Amongst the swirl of tie dyed emotions, I understood right away that we are each so different now, my father and I. I will always be different than my previous self. Much like becoming a parent changes your perspective, so does watching a loved one pass away. No matter how peaceful or painful, losing a loved one is a life changing event. I see situations and events in a whole new light through a clear, filtered lens. I have no tolerance for anything that doesn’t matter.
The act of grieving is rarely shared or discussed. Death has been simplified, glorified, and served as common staples in violent movies. Along with my life of privilege and limited contact with dying, I was left unprepared. As the saying goes, until you know, you don’t.
I needed to get to know the new us, as in our relationship and as individuals. These past 4 months have been mostly focused on him. Visiting his grave, feeling his comfort and guidance, and welcoming him in my dreams keeps us connected.

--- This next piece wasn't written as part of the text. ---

Formula	Space group	Case	Method	Remark	ΔE_f [eV]
PdSeS	P2_1/c, monoclinic	neutral Se monovacancy, 24-atom cell, from the pure elements	DFT-PBEsol	-	1.6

I’ve learned, and experienced that my father is not dead. He is simply not here in a physical presence. I don’t prefer the term “died” as it implies a finality. I believe that although his body is done, his soul is living. He is living. He is present and at peace. I can not touch him, hold his hand, hug him, or smell him any longer. However, I will continue to hold onto his voice as long as I can. I still hear him tell me, “you be darn careful, call when you get there,” as I left for my 2 hr commute. When I was stranded on a recent 2 hour commute, a kind stranger and his sons changed my flat tire without accepting any payment. When Mr. Kind simply gave the response, “it was the right thing to do,” I knew my father had sent him.
It’s not that I’ve ignored myself. I have rested. I’ve dealt, well am dealing, with the sadness and loss. I’m learning new, and even old, lessons. I’m learning self reliance. I am trying to recover and process the effects of the last 6 months. Perhaps, it’s time for me to shift focus and actively work on me. This being my first step.